What is your real world? or In this problem assume no friction.

I have to drop a connection on the crowd. I was reading John Burk's post with the same title as this blog post and loved the comment his student dropped on him. I felt my head nodding in agreement. Reflections like that would make my day as a teacher. Later in the comments another teacher takes issue with the post. @adchempages has been all over the physics blogosphere with his message. I know he gets his students to achieve their immediate goals, he is famous on the AP Chem list serves.

A few days later I read this post trying to define where the real world is. It brought back to focus that my world is what I prepare kids for, and that is probably the same for teachers everywhere. @tkamps sent me this link to an edutopia blog series. I love the graphic in the last post. I love how everyone has a role to play. I love that the roles all have their basis in the same ideas. This is the world that I live in, and therefore the world I teach. I can see how other teachers who live in other worlds with other commonalities in the pyramid would value different outcomes. They are doing the same thing I am, getting kids ready for the world as they live it.

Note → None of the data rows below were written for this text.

Calculated properties

Q: What does WC give for the CrAl3 (0001) surface in No. 194 (film 4.5 angstroms in thickness)?
A: The density of electronic states g(E) within roughly 0.2 eV on either side of the Fermi level is 0.730 states/eV per atom, the electron spin polarization in an energy window around E_F is -1.07 % and the largest atomic spin magnetic moment is 2.563 Bohr magnetons.

Task: estimate the HSE06 result for TaMoRhCo in No. 69.
Answer: ΔH_f 0.0 eV/atom

Q: What does r2SCAN give for the Ta_V defect in Ti2VMo5 in No. 139 (1/4 substitution)?
A: The length of lattice vector a is 6.277 Å, the lattice parameter c is 6.253 Å, the mean distance between the dopant and its 8 nearest neighbours is 2.761 Å and the per-atom volume change ΔV/V_0 is 0.997 %.

Task: estimate the r2SCAN result for the (100) surface of Ga2Al3O8 in C2/m (9.0 Å film).
Answer: calculated E_g 0.0 eV

Q: What does HSE06 give for the Rh8Pt (100) surface in No. 139 (film 8.1 angstroms in thickness)?
A: The density of electronic states g(E) within roughly 0.2 eV on either side of the Fermi level is 0.871 states/eV per atom.

Q: What does MVS give for SnGeSb4Te8 in No. 6?
A: The calculated energy of the lowest unoccupied state relative to the highest occupied state is 0.000 eV.

Task: estimate the DD-RSH-CAM result for a neutral Cd vacancy (site 1 of 4) in Cd7S5Se2 in I-4m2 (28-atom cell) (remark: doubtful: the moment doesn't fit the electron count, so bands are partly filled on this k-mesh).
Answer: calculated widest gap in the density of states around E_F 1.303 eV, calculated energy of the lowest unoccupied state relative to the highest occupied state 0.000 eV, net spin magnetic moment per cell 1 Bohr magnetons and largest atomic spin magnetic moment 0.368 Bohr magnetons

Q: What does HSE06 give for Mg3In2Ge3N8 in P-4?
A: The calculated widest gap in the density of states around E_F is 2.665 eV and the calculated energy of the lowest unoccupied state relative to the highest occupied state is 2.665 eV.

Task: estimate the HSE06 result for the GaBAs2 (11-20) surface in No. 156 (film 7.3 angstroms in thickness).
Answer: ionization potential (IP) 5.3 eV

Q: What does r²SCAN+SOC give for the ScAuGa (11-20) surface in No. 194 (film 8.8 angstroms in thickness)?
A: The calculated E_g is 0.0 eV.

Q: What does HSE06 give for the Li2SrSnSe4 (100) surface in No. 121 (film 10.5 angstroms in thickness)?
A: The CBM depth below vacuum is 3.9 eV.

Task: estimate the MACE-MPA-0 (machine-learned potential) result for the Ba2AuO2I (11-20) surface in No. 166 (film 10.8 angstroms in thickness).
Answer: surface energy γ 0.4 J m⁻²

Task: estimate the r2SCAN result for TiNb3Mo4 in No. 47.
Answer: ΔH_f -0.1 eV/atom

Q: What does PBEsol give for the Zn_Mn defect (6-fold site) in FeMn2S4 in No. 8 (1/8 substitution) (remark: doubtful)?
A: The density of electronic states g(E) within roughly 0.4 eV on either side of the Fermi level is 0.672 states/eV per atom, the electron spin polarization in an energy window around E_F is -4.04 %, the net spin magnetic moment per cell is 3.42 Bohr magnetons and the largest atomic spin magnetic moment is 3.340 Bohr magnetons.

Task: estimate the HSE12s result for CaFe2Al3 in No. 63.
Answer: density of electronic states g(E) within roughly 0.4 eV on either side of the Fermi level 0.306 states/eV per atom, electron spin polarization in an energy window around E_F -2.54 % and largest atomic spin magnetic moment 2.803 Bohr magnetons

Task: estimate the r2SCAN result for chalcopyrite silver indium sulfide in No. 122.
Answer: length of lattice vector a 5.894 Å and lattice parameter c 11.32 Å
In experiments on it, a = 5.828, c = 11.19 Å (chalcopyrite, 298 K, low-temperature form).

Task: estimate the MS-PBEl result for the RbClF (001) surface in No. 139 (film 9.2 angstroms in thickness).
Answer: CBM depth below vacuum 1.9 eV

Q: What does HISS give for Co2Ni3Ru3Ge2Si6 in P1?
A: The density of electronic states g(E) within roughly 0.4 eV on either side of the Fermi level is 0.141 states/eV per atom.

Task: estimate the LDA+U result for a sheet of zirconium disulfide.
Answer: CBM depth below vacuum 5.5 eV

Q: What does HISS give for the (001) surface of γ-MnO2 in C2/m (10.5 Å film) (remark: not the ground state)?
A: The ionization potential (IP) is 9.2 eV.

Task: estimate the PBEsol result for the Bi_Mn defect in L12 MnPt3 in No. 221 (1/8 substitution).
Answer: length of lattice vector a 3.904 Å, mean distance between the dopant and its 12 nearest neighbours 2.840 Å and per-atom volume change ΔV/V_0 2.442 %

Q: What does HISS give for the TaNb2Ru5 (100) surface in No. 55 (film 13.5 angstroms in thickness) (remark: doubtful: it includes the strain energy of another functional's geometry)?
A: The surface energy γ is 3.4 J m⁻².

Q: What does PBEsol give for Hg2Zn5Te7 in No. 8?
A: The G_H is 20.60 GPa, the modulus of elasticity (Hill average) is 53.97 GPa and the polycrystalline Poisson's ratio ν (Hill average) is 0.310.

Task: estimate the HSE06 result for the Hf2ZnSi (110) surface in No. 11 (film 8.9 angstroms in thickness).
Answer: density of electronic states g(E) within roughly 0.2 eV on either side of the Fermi level 0.461 states/eV per atom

Our principal just sent home the monthly news letter. It begins with the transcript of a speech given by a student to members of the community, mainly business people.

So why do I love this place so much? What makes it unique?

First of all, the teachers. There are some incredible people here. I think what stands out about them is the conversation they want to have with all of us -- they aren’t simply there to tell us some information and then get on with their day. They want us to question and doubt and, as my English teacher would say, “wallow in complexity.” They care about what we think and want to hear what we have to say -- and want to see us pursue our individual passions. Just one example of this is an independent project that was required in my Physics class last year. We spent the last couple months of the semester researching a topic of our choice and presenting it in a way of our choice, so it was completely open-ended. Physics is really not my thing, but being able to incorporate my interests into a project definitely worked for me: I was able to combine my love of English with the excellent technology resources we have here, by reading three books by great physicists and then blogging and ultimately creating a website to show what I had learned. Another cool thing about this project was that I was able to focus on debates of religion versus science, which is probably not something I would be able to explore or discuss as fully as I did at other schools. And in the end, though I did learn a lot about Physics, I learned the most about how to create an effective project, all because of the wonderful balance of freedom and mentoring that I received from my teacher.

This is why I teach. I love exploring the world God has given us. I love to give students the tools to explore well, the passion to continue to explore and perspective on what they can bring to the exploration. I love that the school I teach in reflects those values as well.

P.S. I marvel at the people who can teach, blog, and keep up their family life. I am so past due for a blog post that I am embarrassed to even visit the space.